Bates pupils have not done well on the statewide Massachusetts Comprehensive Assessment System tests. According to results comparing performances in 2007 and 2008, fewer than half of Bates’s pupils scored “proficient’’ or “advanced placement.’’ In many cases, they fell far below those benchmarks.

“It’s really important to know kids that you’re not serving well,’’ Hung said about the MCAS. “We become more honest with ourselves. The MCAS is a tremendous tool, but I don’t believe any one tool should be the basis for student evaluation.’’

Also, Bates failed last year to meet the Average Yearly Progress goals in both English language arts and mathematics set by the federal government. “That’s my challenge,’’ she said.
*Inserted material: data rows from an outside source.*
Calculated properties

gaseous Ru(OAc), name: (acetato)ruthenium
functional: r2SCAN-D4//ωB97X-D3(BJ)
remark: not checked against measurements; not a one-electron transition, so may not be a spectrum's first strong band
vertical EA: 1.05 eV
E(neutral) − E(anion) at the anion's equilibrium geometry: 1.44 eV

gaseous VCl3I, name: trichloroiodovanadium
functional: ωB97M-V//ωB97X-D3(BJ)
remark: not checked against measurements; unsure, as CCSD(T) disagrees; probably a little low, as the bonds to iodine come out too short
vertical EA: 3.82 eV
E(neutral) − E(anion) at the anion's equilibrium geometry: 4.64 eV

gaseous MoCpH, name: (cyclopentadienyl)hydridomolybdenum
functional: CCSD(T)//ωB97X-D3(BJ)
remark: not checked against measurements; a ground state's spin is unsure; spin-contaminated
vertical EA: 0.66 eV

gaseous LuBr, name: lutetium monobromide
functional: PBE0-D3(BJ)//ωB97X-D3(BJ)
remark: not checked against measurements; includes a large, rough spin-orbit shift
vertical EA: 0.46 eV

gaseous GaClI, name: chloroiodogallium
functional: ωB97M-V//ωB97X-D3(BJ)
remark: not checked against measurements; probably a little low, as the bonds to iodine come out too short
vertical EA: 2.45 eV
E(neutral) − E(anion) at the anion's equilibrium geometry: 3.56 eV

gaseous AlBrI2, name: bromodiiodoaluminium
functional: PBE0-D3(BJ)//ωB97X-D3(BJ)
remark: not checked against measurements
vertical EA: 0.47 eV
electron affinity (adiabatic): 1.78 eV
E(neutral) − E(anion) at the anion's equilibrium geometry: 2.73 eV

gaseous Ru(allyl), name: (allyl)ruthenium
functional: PBE0-D3(BJ)//ωB97X-D3(BJ)
remark: not checked against measurements; lacks the spin-orbit correction
vertical EA: 0.37 eV

gaseous Ir(CO)(NH3), name: ammine(carbonyl)iridium
functional: CCSD(T)//ωB97X-D3(BJ)
remark: not checked against measurements; includes a large, rough spin-orbit shift
vertical EA: 0.60 eV
electron affinity (adiabatic): 0.74 eV
E(neutral) − E(anion) at the anion's equilibrium geometry: 0.78 eV

gaseous Co(SiCl3)(CO)2, name: dicarbonyl(trichlorosilyl)cobalt
functional: B2GP-PLYP-D3(BJ)//ωB97X-D3(BJ)
remark: not checked against measurements; a ground state's spin is unsure; an electronic state is unsure
vertical EA: 1.18 eV

gaseous W(CO)5, name: pentacarbonyltungsten
functional: ωB97M-V//ωB97X-D3(BJ)
remark: not checked against measurements
vertical EA: 1.86 eV
electron affinity (adiabatic): 2.07 eV
E(neutral) − E(anion) at the anion's equilibrium geometry: 2.27 eV

gaseous AlH2I, name: dihydridoiodoaluminium
functional: ωB97M-V//ωB97X-D3(BJ)
remark: not checked against measurements
vertical EA: 0.24 eV
electron affinity (adiabatic): 0.78 eV
E(neutral) − E(anion) at the anion's equilibrium geometry: 1.62 eV

gaseous GaI3, name: gallium triiodide
functional: PBE0-D3(BJ)//ωB97X-D3(BJ)
remark: not checked against measurements; probably a little low, as the bonds to iodine come out too short
vertical EA: 1.02 eV
E(neutral) − E(anion) at the anion's equilibrium geometry: 2.99 eV

gaseous ReI4, name: rhenium tetraiodide
functional: PBE0-D3(BJ)//ωB97X-D3(BJ)
remark: not checked against measurements; probably a little low, as the bonds to iodine come out too short
vertical EA: 2.71 eV
E(neutral) − E(anion) at the anion's equilibrium geometry: 3.88 eV

gaseous IrO2H2, name: dihydridodioxoiridium
functional: ωB97M-V//ωB97X-D3(BJ)
remark: not checked against measurements; spin-contaminated
vertical EA: 1.60 eV

gaseous Cr(CO)5, name: pentacarbonylchromium
functional: PBE0-D3(BJ)//ωB97X-D3(BJ)
remark: not checked against measurements; the double hybrid and the other functionals disagree
vertical EA: 1.90 eV

gaseous Nb(NtBu)(NEt2), name: (tert-butylimido)(diethylamido)niobium
functional: ωB97M-V//ωB97X-D3(BJ)
remark: not checked against measurements; a ground state's spin is unsure; spin-contaminated
vertical EA: 0.63 eV
electron affinity (adiabatic): 0.80 eV
E(neutral) − E(anion) at the anion's equilibrium geometry: 0.88 eV

gaseous InBrI, name: bromoiodoindium
functional: B2GP-PLYP-D3(BJ)//ωB97X-D3(BJ)
remark: not checked against measurements; probably a little low, as the bonds to iodine come out too short
vertical EA: 2.65 eV
E(neutral) − E(anion) at the anion's equilibrium geometry: 3.54 eV

gaseous SiHF, name: fluorosilylene
functional: PBE0-D3(BJ)//ωB97X-D3(BJ)
remark: not checked against measurements
vertical EA: 0.78 eV
E(neutral) − E(anion) at the anion's equilibrium geometry: 0.95 eV

gaseous NiI2, name: nickel diiodide
functional: CCSD(T)//ωB97X-D3(BJ)
remark: not checked against measurements; not a one-electron transition, so may not be a spectrum's first strong band; probably a little low, as the bonds to iodine come out too short
vertical EA: 3.38 eV
E(neutral) − E(anion) at the anion's equilibrium geometry: 3.45 eV

gaseous RuO3, name: ruthenium trioxide
functional: CCSD(T)//ωB97X-D3(BJ)
remark: not checked against measurements
vertical EA: 2.33 eV
electron affinity (adiabatic): 2.80 eV
E(neutral) − E(anion) at the anion's equilibrium geometry: 2.73 eV

gaseous SnCl2I2, name: dichlorodiiodotin
functional: CCSD(T)//ωB97X-D3(BJ)
remark: not checked against measurements; probably a little low, as the bonds to iodine come out too short
vertical EA: 1.51 eV
E(neutral) − E(anion) at the anion's equilibrium geometry: 3.29 eV

gaseous IrO2(OH), name: hydroxodioxoiridium
functional: r2SCAN-D4//ωB97X-D3(BJ)
remark: not checked against measurements
vertical EA: 1.62 eV
electron affinity (adiabatic): 2.12 eV
E(neutral) − E(anion) at the anion's equilibrium geometry: 2.33 eV

gaseous GeH2I, name: iodogermyl radical
functional: ωB97M-V//ωB97X-D3(BJ)
remark: not checked against measurements; probably a little low, as the bonds to iodine come out too short
vertical EA: 1.70 eV
E(neutral) − E(anion) at the anion's equilibrium geometry: 3.06 eV

gaseous FeCp(OH), name: (cyclopentadienyl)(hydroxo)iron
functional: B2GP-PLYP-D3(BJ)//ωB97X-D3(BJ)
remark: not checked against measurements; spin-contaminated; an electronic state is unsure
vertical EA: -0.06 eV
electron affinity (adiabatic): 0.22 eV
E(neutral) − E(anion) at the anion's equilibrium geometry: 0.34 eV

gaseous GaClI2, name: chlorodiiodogallium
functional: B2GP-PLYP-D3(BJ)//ωB97X-D3(BJ)
remark: not checked against measurements; probably a little low, as the bonds to iodine come out too short
vertical EA: 0.73 eV
E(neutral) − E(anion) at the anion's equilibrium geometry: 2.97 eV

gaseous FeCl2(CO)4, name: tetracarbonyldichloroiron
functional: B2GP-PLYP-D3(BJ)//ωB97X-D3(BJ)
remark: not checked against measurements; spin-contaminated
vertical EA: 1.67 eV

gaseous Mo(EtCp)(CO), name: carbonyl(ethylcyclopentadienyl)molybdenum
functional: B2GP-PLYP-D3(BJ)//ωB97X-D3(BJ)
remark: not checked against measurements; spin-contaminated
vertical EA: 0.63 eV

gaseous CoF3, name: cobalt trifluoride
functional: CCSD(T)//ωB97X-D3(BJ)
remark: not checked against measurements
vertical EA: 3.40 eV
electron affinity (adiabatic): 3.76 eV
E(neutral) − E(anion) at the anion's equilibrium geometry: 4.50 eV

gaseous CHBr, name: bromomethylene
functional: CCSD(T)//ωB97X-D3(BJ)
remark: not checked against measurements; a ground state's spin is unsure; spin-contaminated
vertical EA: 1.17 eV
electron affinity (adiabatic): 1.48 eV

gaseous CuF(vtms), name: fluoro(vinyltrimethylsilane)copper
functional: B2GP-PLYP-D3(BJ)//ωB97X-D3(BJ)
remark: not checked against measurements
vertical EA: -0.04 eV
electron affinity (adiabatic): 0.47 eV
E(neutral) − E(anion) at the anion's equilibrium geometry: 0.91 eV

gaseous CrBr, name: chromium monobromide
functional: r2SCAN-D4//ωB97X-D3(BJ)
remark: not checked against measurements
vertical EA: 1.21 eV

gaseous AsOI, name: iodooxoarsenic
functional: CCSD(T)//ωB97X-D3(BJ)
remark: not checked against measurements; probably a little low, as the bonds to iodine come out too short
vertical EA: 1.57 eV
E(neutral) − E(anion) at the anion's equilibrium geometry: 1.98 eV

On the other hand, Bates boasts a strong Advanced Work Class program for children in the fourth and fifth grades that has drawn raves from parents. Children in the program have the same teacher for both years. The pupils also have an accelerated curriculum with more homework than their peers.

Bates is small, with 16 classrooms, 39 staff members, and about 300 pupils. It was built in 1929 and shows it. Like most elementary schools, it has no assistant principal, so Hung is often stuck doing a lot herself.

Of course, it also means she can act quickly on her decisions. “I’m in complete control of how I run meetings,’’ she said. “I don’t have to manage someone else. I don’t have a person representing what I’m saying about things.’’

She arrived here in 1999 and started teaching in the Boston school system in 2002. Seven years later, she must be doing something right. Boston parents chose K1 at Bates for this fall in the city lottery system at double the rate of last year. And K2? That was up 50 percent.

When asked her thoughts on the coming year, she replied, “Ask me at the end of it.’’

Sam Allis can be reached at allis@globe.com.

Correction: Because of reporting errors, a Page One story Monday about young principals in the Boston school system incorrectly identified the Average Yearly Progress report on school performance. Also, the highest performance level in the MCAS exams was incorrectly identified. It is Advanced.